Resource nationalism is another element that shapes the making of petroleum legislation in most producing countries. However, the local communities are increasingly aware of their rights to benefit from their resources and tend to push some governments to adopt more strict regulations – on local content in particular.
Another challenge is to understand and act on the importance of environmental legislation – especially the environmental impact assessment requirements (EIAs). A draft EIA should be made available to the public before a project can go ahead. Regulations should make this obligatory.

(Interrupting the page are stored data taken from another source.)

GGA-PBEsol predicts that AgCuSn2 (P-3m1) has a ⟨ρλ⟩ (orientational average) of 10.27 10⁻¹⁶ Ω m², a (ρλ)_ab of 9.042 10⁻¹⁶ Ω m², a product of resistivity and electron mean free path along the c direction of 14.09 10⁻¹⁶ Ω m², a polycrystalline Poisson's ratio ν (Hill average) of 0.337, a polycrystalline longitudinal elastic wave velocity vl of 3.822 km s⁻¹ and a polycrystalline transverse sound velocity of 1.894 km s⁻¹. GGA-PBEsol predicts that Ge2MoTi (P4mm) has a ⟨ρλ⟩ (orientational average) of 11.85 10⁻¹⁶ Ω m², a (ρλ)_ab of 8.992 10⁻¹⁶ Ω m², a product of resistivity and electron mean free path along the c direction of 32.43 10⁻¹⁶ Ω m², a polycrystalline Poisson's ratio ν (Hill average) of 0.268, a polycrystalline longitudinal elastic wave velocity vl of 6.042 km s⁻¹ and a polycrystalline transverse sound velocity of 3.403 km s⁻¹. GGA-PBEsol predicts that ordered Hf0.5Ti0.5N (R3m) has a ⟨ρλ⟩ (orientational average) of 12.84 10⁻¹⁶ Ω m², a (ρλ)_ab of 12.97 10⁻¹⁶ Ω m², a product of resistivity and electron mean free path along the c direction of 12.59 10⁻¹⁶ Ω m², a polycrystalline Poisson's ratio ν (Hill average) of 0.316, a polycrystalline longitudinal elastic wave velocity vl of 6.303 km s⁻¹ and a polycrystalline transverse sound velocity of 3.269 km s⁻¹. GGA-PBEsol gives Mo3Nb (P4/mmm) a ⟨ρλ⟩ (orientational average) of 7.489 10⁻¹⁶ Ω m², a (ρλ)_ab of 7.443 10⁻¹⁶ Ω m², a product of resistivity and electron mean free path along the c direction of 7.583 10⁻¹⁶ Ω m², a polycrystalline Poisson's ratio ν (Hill average) of 0.310, a polycrystalline longitudinal elastic wave velocity vl of 6.361 km s⁻¹ and a polycrystalline transverse sound velocity of 3.335 km s⁻¹. r²SCAN gives CGeMo2 (P-6m2) a ⟨ρλ⟩ (orientational average) of 14.95 10⁻¹⁶ Ω m², a (ρλ)_ab of 19.87 10⁻¹⁶ Ω m², a product of resistivity and electron mean free path along the c direction of 9.998 10⁻¹⁶ Ω m², a polycrystalline Poisson's ratio ν (Hill average) of 0.254, a polycrystalline longitudinal elastic wave velocity vl of 7.182 km s⁻¹ and a polycrystalline transverse sound velocity of 4.126 km s⁻¹. GGA-PBEsol gives Co2MoRu (P4/mmm) (on the lattice of TaRuCo2) a ⟨ρλ⟩ (orientational average) of 8.481 10⁻¹⁶ Ω m², a (ρλ)_ab of 9.757 10⁻¹⁶ Ω m² and a product of resistivity and electron mean free path along the c direction of 6.722 10⁻¹⁶ Ω m². r²SCAN predicts that HfMoN (P3m1) has a ⟨ρλ⟩ (orientational average) of 14.16 10⁻¹⁶ Ω m², a (ρλ)_ab of 14.12 10⁻¹⁶ Ω m², a product of resistivity and electron mean free path along the c direction of 14.24 10⁻¹⁶ Ω m², a polycrystalline Poisson's ratio ν (Hill average) of 0.272, a polycrystalline longitudinal elastic wave velocity vl of 5.906 km s⁻¹ and a polycrystalline transverse sound velocity of 3.306 km s⁻¹. GGA-PBEsol predicts that MoNTa (P3m1) has a ⟨ρλ⟩ (orientational average) of 6.826 10⁻¹⁶ Ω m², a (ρλ)_ab of 7.365 10⁻¹⁶ Ω m², a product of resistivity and electron mean free path along the c direction of 5.955 10⁻¹⁶ Ω m², a polycrystalline Poisson's ratio ν (Hill average) of 0.338, a polycrystalline longitudinal elastic wave velocity vl of 5.747 km s⁻¹ and a polycrystalline transverse sound velocity of 2.844 km s⁻¹. GGA-PBEsol predicts that N2NbTi (P-6m2) has a ⟨ρλ⟩ (orientational average) of 12.22 10⁻¹⁶ Ω m², a (ρλ)_ab of 10.03 10⁻¹⁶ Ω m², a product of resistivity and electron mean free path along the c direction of 21.77 10⁻¹⁶ Ω m², a polycrystalline Poisson's ratio ν (Hill average) of 0.243, a polycrystalline longitudinal elastic wave velocity vl of 8.942 km s⁻¹ and a polycrystalline transverse sound velocity of 5.210 km s⁻¹. GGA-PBEsol predicts that AlNiRhTi (P4mm) has a ⟨ρλ⟩ (orientational average) of 9.648 10⁻¹⁶ Ω m², a (ρλ)_ab of 12.27 10⁻¹⁶ Ω m², a product of resistivity and electron mean free path along the c direction of 6.757 10⁻¹⁶ Ω m², a polycrystalline Poisson's ratio ν (Hill average) of 0.349, a polycrystalline longitudinal elastic wave velocity vl of 6.053 km s⁻¹ and a polycrystalline transverse sound velocity of 2.914 km s⁻¹. GGA-PBEsol predicts that CMoW (R3m) has a ⟨ρλ⟩ (orientational average) of 8.293 10⁻¹⁶ Ω m², a (ρλ)_ab of 7.287 10⁻¹⁶ Ω m², a product of resistivity and electron mean free path along the c direction of 11.46 10⁻¹⁶ Ω m², a polycrystalline Poisson's ratio ν (Hill average) of 0.306, a polycrystalline longitudinal elastic wave velocity vl of 6.195 km s⁻¹ and a polycrystalline transverse sound velocity of 3.274 km s⁻¹. GGA-PBEsol gives CHfPTi (P3m1) a ⟨ρλ⟩ (orientational average) of 12.65 10⁻¹⁶ Ω m², a (ρλ)_ab of 11.38 10⁻¹⁶ Ω m², a product of resistivity and electron mean free path along the c direction of 16.30 10⁻¹⁶ Ω m², a polycrystalline Poisson's ratio ν (Hill average) of 0.346, a polycrystalline longitudinal elastic wave velocity vl of 5.697 km s⁻¹ and a polycrystalline transverse sound velocity of 2.762 km s⁻¹.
First-principles data

## Zr<sub>2</sub>CoNi in P2<sub>1</sub>/m, No. 11, (001) biaxial strain, ε = +1%
r²SCAN+rVV10 results
mean atomic volume: 16.2 Å³/atom

## Nowotny–Juza lithium zinc arsenide, ε = +2% along [110], all other strain components zero
M11 results
calculated direct band gap: 5.693 eV
expt.: unstrained LiZnAs (F-43m): band gap = 1.51 eV

## vanadium pentoxide (V<sub>2</sub>O<sub>5</sub>) in P-1, No. 2
HSE06+D3(BJ) results
minimum optical phonon frequency ω<sub>min</sub> at the Γ point (imaginary modes negative): 77.94 cm-1

## TiSnTaSe<sub>6</sub> in P3m1, No. 156
rVV10 results
elastic tensor component C<sub>33</sub>: 45.04 GPa
elastic tensor component C<sub>44</sub>: 10.43 GPa
VRH Poisson's ratio: 0.266

## InAl<sub>2</sub>NAs<sub>2</sub> in I-4m2, No. 119, +3% (001) biaxial strain, out-of-plane dimension fixed
SCAN+rVV10 results
E(ε) − E(0): 21.50 meV/atom
mean in-plane stress (negative in compression): 5.987 GPa

## AuSn<sub>2</sub> in Pnnm, No. 58, (010) biaxial strain, ε = +1.5%
hybrid DFT (HSE06) results
remark: without LO-TO splitting
maximum zone-center phonon frequency (no LO-TO splitting): 161 cm-1

## Ca<sub>4</sub>SnPbTe<sub>6</sub> in C2/m, No. 12
r²SCAN+rVV10 results
hole eff. mass (directional harmonic avg.): 0.215 m_e

## ordered Sc<sub>0.5</sub>Al<sub>0.5</sub>N in R-3m, No. 166, -2.4% uniaxial deformation along [11-20]
PET-OMAD-S (machine-learned potential) results
E(ε) − E(0): 7.346 meV/atom
uniaxial tensile stress (negative in compression): -10.61 GPa

## LiNbO3-type zinc metatitanate in R3c, No. 161
DFT-PBEsol results
minimum optical phonon frequency ω<sub>min</sub> at the Γ point (imaginary modes negative): 122.4 cm-1
average lattice thermal conductivity at 300 K: 4.658 W/m·K
κ<sub>lat</sub> ⊥ c at 300 K: 4.520 W/m·K
lattice thermal conductivity parallel to c (300 K): 4.933 W/m·K
average lattice thermal conductivity of the isotopically pure crystal at 300 K: 4.684 W/m·K

## HgZnSeS in Cc, No. 9
PET-OMAD-S (machine-learned potential) results
bulk modulus K: 61 GPa

## ScTaAg<sub>8</sub> in P4/m, No. 83
DFT (r2SCAN) results
remark: without LO-TO splitting
maximum zone-center phonon frequency (no LO-TO splitting): 215 cm-1

## Al<sub>4</sub>NAs<sub>3</sub> in Amm2, No. 38, (010) biaxial strain, ε = +1%
DFT-PBEsol results
remark: without LO-TO splitting
maximum zone-center phonon frequency (no LO-TO splitting): 548 cm-1

## Sc3GaAlN5 in I4mm
PET-MAD-S 1.6 (machine-learned potential) results
remark: without LO-TO splitting
maximum zone-center phonon frequency (no LO-TO splitting): 770 cm-1

## WCu<sub>4</sub> in I4/mmm, No. 139
DFT-PBEsol results
remark: doubtful
mean density of states in a window of roughly ±0.2 eV centred on E<sub>F</sub>: 0.462 states/eV per atom

## BaSn2O3 in C2/c, +2.25% shear strain between [001] and [010]
r²SCAN+D3(BJ)-ATM results
average high-frequency dielectric constant: 5.401
long-wavelength refractive index n<sub>∞</sub> averaged over polarisation directions: 2.324

## InPtPd<sub>2</sub> in P4/mmm, No. 123
DFT-PBEsol results
mean density of states in a window of roughly ±0.2 eV centred on E<sub>F</sub>: 0.804 states/eV per atom
mean Fermi velocity ⟨v<sub>F</sub>⟩: 3.625 10⁵ m/s
isotropic shear modulus μ (Hill approximation): 58.24 GPa
Young's modulus E in the Hill approximation: 158.6 GPa
elastic tensor component C<sub>11</sub>: 238.1 GPa
elastic tensor component C<sub>12</sub>: 163.0 GPa

## barium sulfate (BaSO<sub>4</sub>) in I4<sub>1</sub>/amd, No. 141
HSE06+BSE results
E<sub>b</sub> (lowest direct exciton): 1.083 eV
BSE refractive index at 589 nm: 1.714
expt.: BaSO4 (barite): refractive index = 1.637 (at 589 nm, one index of a birefringent crystal)

## ordered NbS<sub>1.5</sub>Se<sub>0.5</sub> in Pm, No. 6
rVV10 results
mean atomic volume: 20.8 Å³/atom

## PN<sub>2</sub>Br<sub>5</sub> in P1, No. 1
BEEF-vdW results
ΔH<sub>f</sub>: -0.37 eV atom⁻¹

## TiWC in I4<sub>1</sub>md, No. 109
r²SCAN-L results
ΔH<sub>f</sub>: -0.44 eV atom⁻¹

## Sc<sub>2</sub>RuCo<sub>3</sub> in R-3m, No. 166
HISS results
calculated electronic band gap: 0.00 eV

## Pb2CdSnTe4 in P4mm, -2.4% biaxial strain in the (110) plane, other dimensions held
DFT (r2SCAN) results
remark: without LO-TO splitting
maximum zone-center phonon frequency (no LO-TO splitting): 132 cm-1

## Mg2Cd3HgSe6 in P3m1
mBEEF results
electron effective mass m*: 0.12 m_e

## Cu<sub>3</sub>In<sub>2</sub>Ge in P6/mmm, No. 191
DFT-PBEsol results
remark: without LO-TO splitting
maximum zone-center phonon frequency (no LO-TO splitting): 238 cm-1

## LiYRhAs in F-43m, No. 216
DFT (r2SCAN) results
calculated electronic band gap: 0.57 eV

## V4CN3 in Pmm2
DFT-PBEsol results
ρ(300 K): 26.5 μΩ·cm

## MgIr<sub>2</sub>Ga in P4/mmm, No. 123, +1.5% (100) biaxial strain, out-of-plane dimension fixed
DFT (r2SCAN) results
mean density of states in a window of roughly ±0.2 eV centred on E<sub>F</sub>: 0.261 states/eV per atom
mean Fermi velocity ⟨v<sub>F</sub>⟩: 9.295 10⁵ m/s
E(ε) − E(0): 9.114 meV/atom
mean in-plane stress (negative in compression): 6.674 GPa

## gamma-magnesium orthogermanate, +3% uniaxial deformation along [001]
BLYP results
E(ε) − E(0): 5.455 meV/atom
uniaxial tensile stress (negative in compression): 5.419 GPa

## Cr2Ni in Fmmm
hybrid DFT (HSE06) results
minimum optical phonon frequency ω<sub>min</sub> at the Γ point (imaginary modes negative): 70.82 cm-1

## Na<sub>2</sub>HgBr<sub>3</sub>Cl in Cm, No. 8
DFT (r2SCAN) results
remark: without LO-TO splitting
maximum zone-center phonon frequency (no LO-TO splitting): 260 cm-1

## Cu<sub>3</sub>TaSe<sub>2</sub>Te<sub>2</sub> in Cmm2, No. 35
DFT-PBEsol results
mean atomic volume: 23.5 Å³/atom

## ordered Mg<sub>0.5</sub>Zn<sub>0.5</sub>Se in R3m, No. 160
DFT (r2SCAN) results
unit-cell edge length a: 4.099 Å
c-axis lattice parameter: 20.15 Å
density: 4.207 g/cm^3
average nearest-neighbor distance: 2.483 Å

formula	case	method	remark	result
the aqueous cleavage of the Si-Si bond of SiF3-SiH3 (a cluster model of silicon) by HF2⁻	3 further explicit waters, etchant at 1 mol/L, associative path	ωB97M-V/SMD//B3LYP-D4	this method missed its lab check	E_el(reactant complex) − E_el(separated reactants) -37.2 kJ/mol; relative electronic energy of TS1 (Si–F bond forming, separated reactants = 0) -39.9 kJ/mol; electronic energy of the first intermediate (adduct) relative to the separated reactants -79.6 kJ/mol; electronic energy of the second transition state relative to the separated reactants (Si-F forms and H transfer) -63.6 kJ/mol; electronic energy of the adduct intermediate IM2 with respect to the separated reactants -84.3 kJ/mol; electronic energy of the third transition state relative to the separated reactants (Si-Si breaks and H transfer) -22.8 kJ/mol
wurtzite AlN alloyed with Lu at 25% of the cation sites	cell and ions relaxed to zero stress, one Al₃₆Lu₁₂N₄₈ SQS cell, single ferroelectric domain	r2SCAN meta-GGA	not checked against measurements	C11 308 GPa; C12 137 GPa; C13 122 GPa; C33 262 GPa; C44 97 GPa
formation of [Fe(C₂H₂O₂S)(H₂O)₄]⁺ from [Fe(H₂O)₆]³⁺ and C₂H₂O₂S²⁻ in aqueous solution with release of 2 H₂O	ligand, in any protonation state: thioglycolate	ωB97M-V/SMD//B3LYP-D4 with no outer waters	this method missed its lab check; the method's mean absolute error on like measurements is 8.1 log units; a ligand is largely a radical, so the oxidation state is only formal	lg K for complex formation at 25 °C 40.7; standard Gibbs energy of reaction (Δ_rG°) at 25 °C -232.4 kJ/mol
F–P bond scission of PF* to F* + P* over Ru(0001)	-	harmonic transition-state theory on r2SCAN+rVV10//rev-vdW-DF2	the same calculation in rev-vdW-DF2 missed its lab check on barriers	200 °C forward rate constant, log10(k/s⁻¹) 3.0; 300 °C forward rate constant, log10(k/s⁻¹) 4.8; 400 °C forward rate constant, log10(k/s⁻¹) 6.0; lg(k_rev/s⁻¹) at 300 °C, site-normalised, unit coverages 4.2
clean Cu(111)	RuO4 adsorbed on a full inhibitor layer of methanethiol (bound by MeSH → CH3S* + ½ H2; 6.1 per nm²), less one molecule per cell,, slab cell with a surface area of 1.48 nm²	transition-state theory on r2SCAN+rVV10	not checked against measurements; the inhibitors move aside, over an unknown barrier; with estimated vibrations	Arrhenius activation energy of molecular desorption at 250 °C 3.00 eV; log₁₀ of the Arrhenius prefactor for desorption of the intact molecule, in s⁻¹, at 250 °C 17.0; log10 of the first-order rate constant for molecular desorption in s⁻¹ at 150 °C -18.7; log10 of the first-order rate constant for molecular desorption in s⁻¹ at 250 °C -11.9; log10 of the first-order rate constant for molecular desorption in s⁻¹ at 350 °C -7.3
hydroxylated wurtzite ZnO(0001) (5.6 bridging OH/nm²)	surface Zn atom (bonded to 3 O, and to O of the adsorbate; 1.3 Å below the adsorbate-free surface's top heavy atom; Zn-O 1.96 to 1.98 Å, Zn-adsorbate O 2.06 Å) beside intact adsorbed acetic acid, adsorbed at an areal density of 0.92/nm²	HSE06 ΔSCF on r2SCAN+rVV10 geometries	the slab has an unscreened polarization field; the slab's own field lowers the top's lines by roughly 0.2 eV against the substrate's; at best metastable, as a reacted form is lower; a bond of the surface opens	zinc 2p3/2 core-electron binding energy shift (ΔCEBE) from the same level in the substrate 0.45 eV
H loss from cyclo[CH₂CH₂CH₂CH₂CH₂CH₂]* to the surface, giving cyclo[CH₂CH₂CH₂CH₂CH₂CH]* + H*, on Ir(211)	-	harmonic transition-state theory on r2SCAN+rVV10//rev-vdW-DF2	the same calculation in rev-vdW-DF2 missed its lab check on barriers	200 °C forward rate constant, log10(k/s⁻¹) 10.8; 300 °C forward rate constant, log10(k/s⁻¹) 11.2; 400 °C forward rate constant, log10(k/s⁻¹) 11.4; lg(k_rev/s⁻¹) at 300 °C, site-normalised, unit coverages 3.8; log10 of the reaction probability per gas-surface collision at 300 °C 0.0
zincblende BP	substitutional indium on the boron site (In_B)	DD-RSH-CAM	this charge state isn't settled	shortest In–P bond length, q = +1 2.28 Å; In dopant offset from the lattice site at q = +1 0.07 Å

Harmonisation of regional standards, policies, legal framework and regulations, the promotion of cross-border public-private partnerships and collaborative sustainability efforts are thus important components of petroleum law and policy.
As the discovery and commercial development of new sources becomes increasingly challenging, the right balance of biodiversity, environment, health and safety also needs to be made: for instance, exploration in lakes puts biodiversity at risk and requires vigorous social-economic and environmental planning.
Finally, investors entering a new market have a strong interest in assisting governments in designing the best policy and regulatory framework for the country concerned.
A long-term, sustainable legal framework will provide investor security but also increase the likelihood that benefits will accrue to the country’s citizens.